The experience of playing sports while female is both empowering and regrettably frustrating. It is a constant battle to discover your inner strength, bask in your own excellence, and fight an omnipresent voice in your head that tells you that you aren’t good enough.
As a competitive swimmer for over 10 years, I pushed myself every day to work harder and go faster. And I also battled against the comments I heard from my male teammates. We spent countless hours travelling to meets, cheering each other on and training in the same swim lanes. I loved these teammates. Yet these same male teammates often said things like: “You’re pretty good for a girl” or “I can’t watch a girl push off from the wall on a flip turn—her thighs jiggle too much.” Or the ultimate insult, when a male teammate puts down another male teammate with the taunt: “Dude, you just got beat by a girl!” As if being bested by a woman is the worst thing that can happen to a man in sports.

Tarah Walsh swam competitively in high school and college.
This attitude against women athletes is pervasive through all levels of play, from youth sports to college athletics to the professional level. This patriarchal monster who rises up in a moment of male defeat, the casual remark that puts a woman down or the flat out sexism that tells a woman that she’s not allowed to play with the big boys. Sexist comments by coaches and teammates to and about women during practice and games have an effect on a female athlete’s self-worth, but also on her perceived value on the professional level as we saw by the U.S. women’s soccer team. Despite the opportunities for women to play sports and the truly amazing female athletes who have excelled in their discipline with unbelievable athletic achievements, women are still undervalued and seen as lesser.
The truth is we don’t value female athletic achievement just like we don’t value female workers. Across all sectors, women are still paid less than men and the pay gap is even greater for women of color. Just look at traditionally female dominated roles: care workers, teachers, servers, housekeepers, nurses, social workers. Women in these roles make less than their male counterparts even though they outnumber them in the profession.
We are valued less. Our work is valued less.
But the victory of the U.S. women’s soccer team this week should give us all hope. They demonstrated that change is possible when women raise their voices together and fight for more.
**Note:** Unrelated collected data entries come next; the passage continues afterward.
Compound	Space group	Functional	ΔHf [eV/atom]
Br8MnNa3Tl3	#166	r²SCAN+U+rVV10	-1.32
Ra2FePuO6	Fm-3m	r²SCAN+U	-2.82
AuBr6Tl	#2	r²SCAN+rVV10	-0.34
MoPt6Au	P4/mmm	r2SCAN meta-GGA	-0.17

DFT results

r2SCAN and r2SCAN+rVV10 predicts that Sb2AsS2 in C2/m has a highest polar longitudinal optical phonon frequency of 343 cm^-1.
DFT-r2SCAN predicts that Li2SiO3 in Cmc21 has a highest polar longitudinal optical phonon frequency of 1147 cm^-1.
DFT-r2SCAN gives LaBiO3 in R-3 a highest polar longitudinal optical phonon frequency of 604 cm^-1.
DFT-r2SCAN predicts that KIn3Cr2O8(OH)6 in R-3m has a highest polar longitudinal optical phonon frequency of 3623 cm^-1.
r2SCAN+U predicts that ScCoCa$_{3}$O$_{6}$ in R$\bar{3}$c has a highest polar longitudinal optical phonon frequency of 674 cm^-1.
r2SCAN and r2SCAN+rVV10 gives In$_{2}$SrSe$_{4}$ in Cccm a highest polar longitudinal optical phonon frequency of 242 cm^-1.
r2SCAN and r2SCAN+rVV10 predicts that Zn$_{3}$HgSe$_{4}$ in Pmn2$_{1}$ has a highest polar longitudinal optical phonon frequency of 244 cm^-1.
r2SCAN and HSE06 predicts that GaEu$_{3}$O$_{6}$ in Cmc2$_{1}$ has a highest polar longitudinal optical phonon frequency of 670 cm^-1.
DFT-r2SCAN predicts that Zr2(PO4)2(SO4) in Cc has a highest polar longitudinal optical phonon frequency of 1272 cm^-1.
PBEsol+U predicts that Ba6Ni5O15 in R32 has a highest polar longitudinal optical phonon frequency of 652 cm^-1.
r2SCAN and r2SCAN+rVV10 predicts that InAuSe$_{2}$ in I$\bar{4}$2m has a highest polar longitudinal optical phonon frequency of 239 cm^-1.
r2SCAN and r2SCAN+rVV10 predicts that rhombohedral bismuth selenide in R$\bar{3}$m has a highest polar longitudinal optical phonon frequency of 180 cm^-1.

Simulation summary

formula & symmetry & system & theory & remark & result & experimental value \\
\hline
MnN & I4/mmm & O substituting for N, 1 in 16 & HISS & - & largest on-site spin moment 3.752 μB & - \\
Al4Ag6Y & P-6m2 & Cd substituting for Ag (Cd_Ag) (11-fold site), substitution level 1/18 & rev-vdW-DF2 & - & near-Fermi-level density of states (DOS, window half-width ≈ 0.4 eV) 0.308 states/eV per atom & - \\
NiMn2RhSe8 & C2/m & - & DFT-PBEsol & not the ground state & near-Fermi-level density of states (DOS, window half-width ≈ 0.4 eV) 0.486 states/eV per atom; spin polarisation near the Fermi level -2.87 %; largest on-site spin moment 3.246 μB & - \\
C54 titanium disilicide(110) & Fddd & thickness t = 8.2 Å & DFT-PBEsol & - & near-Fermi-level density of states (DOS, window half-width ≈ 0.2 eV) 0.585 states/eV per atom & - \\
magnesium metagermanate ilmenite & - & - & r2SCAN+rVV10 & - & computed widest band gap in the vicinity of the Fermi level 4.885 eV; computed E_LUMO − E_HOMO 4.885 eV & MgGeO3 (Pbca): optical gap = 5.68 eV (polycrystal, 295 K, diffuse reflectance) \\
Pb2CsCl5 & Immm & - & DFT (r2SCAN) & - & hole effective mass (harmonic mean over directions) 1.890 m0 & - \\
Ga4TeSeS2 & Pm & sheet, 3 layers & PET-OMat-S+D3(BJ) (machine-learned potential) & - & cleavage energy E_cl 0.28 J m-2 & - \\
In6NPAs4 & C2 & neutral As vacancy (site 2 of 4), 36-atom cell, from the pure elements & r2SCAN+D4 & - & formation energy E_f 2.61 eV & - \\
delafossite CuScO2 & R-3m & Si substituting for O (Si_O), substitution level 1/14 & r2SCAN+D3(BJ)-ATM & - & ΔE_sub 7.64 eV & - \\
ZrO2 & - & (110) film, about 7 Å thick, with Se for the outermost O & DFT (LDA) & - & conduction band minimum below the vacuum level 4.77 eV & - \\
pyrite-type palladium pernitride & - & vanadium substituting for Pd, substitution level 1/16 & MS0 & doubtful: the moment doesn't fit the electron count, so bands are partly filled on this k-mesh & net magnetic moment of the simulation cell (spin only) 2.816 μB; largest on-site spin moment 2.324 μB & - \\
CuNiCo(110) & P4mm & thickness t = 3.5 Å & optB88-vdW & doubtful: it includes the strain energy of another functional's geometry & surface energy per unit area 2.48 J m-2 & - \\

Calculated properties

Within DFT-r2SCAN, monoclinic Mg1 Pb1 Sn2 Te4 (space group P2/m, #10) is found to have a lattice constant a of 7.720 Å, a lattice constant b of 4.480 Å and a lattice constant c of 7.776 Å.
Within DFT-HSE06, the (100) surface plane of monoclinic Ag2 Ba1 S2 Se2 Sn1 (space group C2, #5) (8.2 Å thick film) is found to have a computed band gap of 2.2 eV.
Within TASK, rhombohedral Mg1 Ni1 O3 (space group R$\bar{3}$, #148) (remark: doubtful) is found to have a mean electron effective mass of 4.50 m_e.
Within DFT-PBEsol, the (11$\bar{2}$0) surface plane of rhombohedral Mg1 Sc2 Se1 (space group R$\bar{3}$m, #166) (7.2 Å thick film) is found to have a work function of 3.3 eV.
Within DFT-PBEsol, tetragonal Ba2 Cu1 O6 Te1 (space group I4/mmm, #139) is found to have a lattice constant a of 5.630 Å and a lattice constant c of 8.382 Å.
Ru substituting for Ni ($\mathrm{Ru_{Ni}}$) (site 4 of 5) in tetragonal Nb1 Ni14 Zn1 (space group P4/mmm, #123) (1 of 28 replaced) was studied in r2SCAN+rVV10, where its density of states within about 0.4 eV of the Fermi level equals 0.977 states/eV per atom, its spin polarisation near the Fermi level equals -65.56 %, its net spin moment of the cell equals 15.34 μB and its largest spin moment on one atom equals 0.980 μB.
rhombohedral Cd1 Cl6 Rb2 Sn1 (space group R$\bar{3}$, #148) was studied in DFT-HSE06, where its computed smallest direct gap equals 3.600 eV.
Pb substituting for In ($\mathrm{Pb_{In}}$) in cubic In1 Ni4 U1 (space group F$\bar{4}$3m, #216) (1 of 4 replaced) was studied in DFT-PBEsol (remark: doubtful), where its density of states within about 0.4 eV of the Fermi level equals 1.667 states/eV per atom, its net spin moment of the cell equals 2.17 μB and its largest spin moment on one atom equals 0.629 μB.
LaRhP (space group P63/mmc) was studied in DFT-r2SCAN, where its density of states within about 0.4 eV of the Fermi level equals 0.753 states/eV per atom.
Within DFT-r2SCAN, the neutral Al vacancy ($\mathrm{V_{Al}}$) (site 4 of 9) in trigonal Al9 Ni1 Pt5 (space group P3m1, #156) (45 atoms per supercell) (remark: doubtful) is found to have a density of states within about 0.4 eV of the Fermi level of 0.230 states/eV per atom.
monoclinic Cu3 P2 Y1 (space group C2/m, #12) was studied in HSEsol, where its density of states within about 0.4 eV of the Fermi level equals 0.185 states/eV per atom.
rhombohedral N2 Y3 (space group R$\bar{3}$m, #166) was studied in DFT-r2SCAN, where its lattice constant a equals 3.488 Å and its lattice constant c equals 26.37 Å.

We can support female athletics by watching their games, buying tickets to matches and celebrating victories on and off the field. We can march together and show our power like we did during the Women’s Marches in January. We can call our members of Congress and urge them to support legislation to close the pay gap or better yet, run for office and change the laws ourselves. Every step forward is a victory.
Today, I celebrate the U.S. women’s soccer team. Tomorrow, I march with my sisters.
Tarah Walsh is a campaign project manager at the Center for Community Change.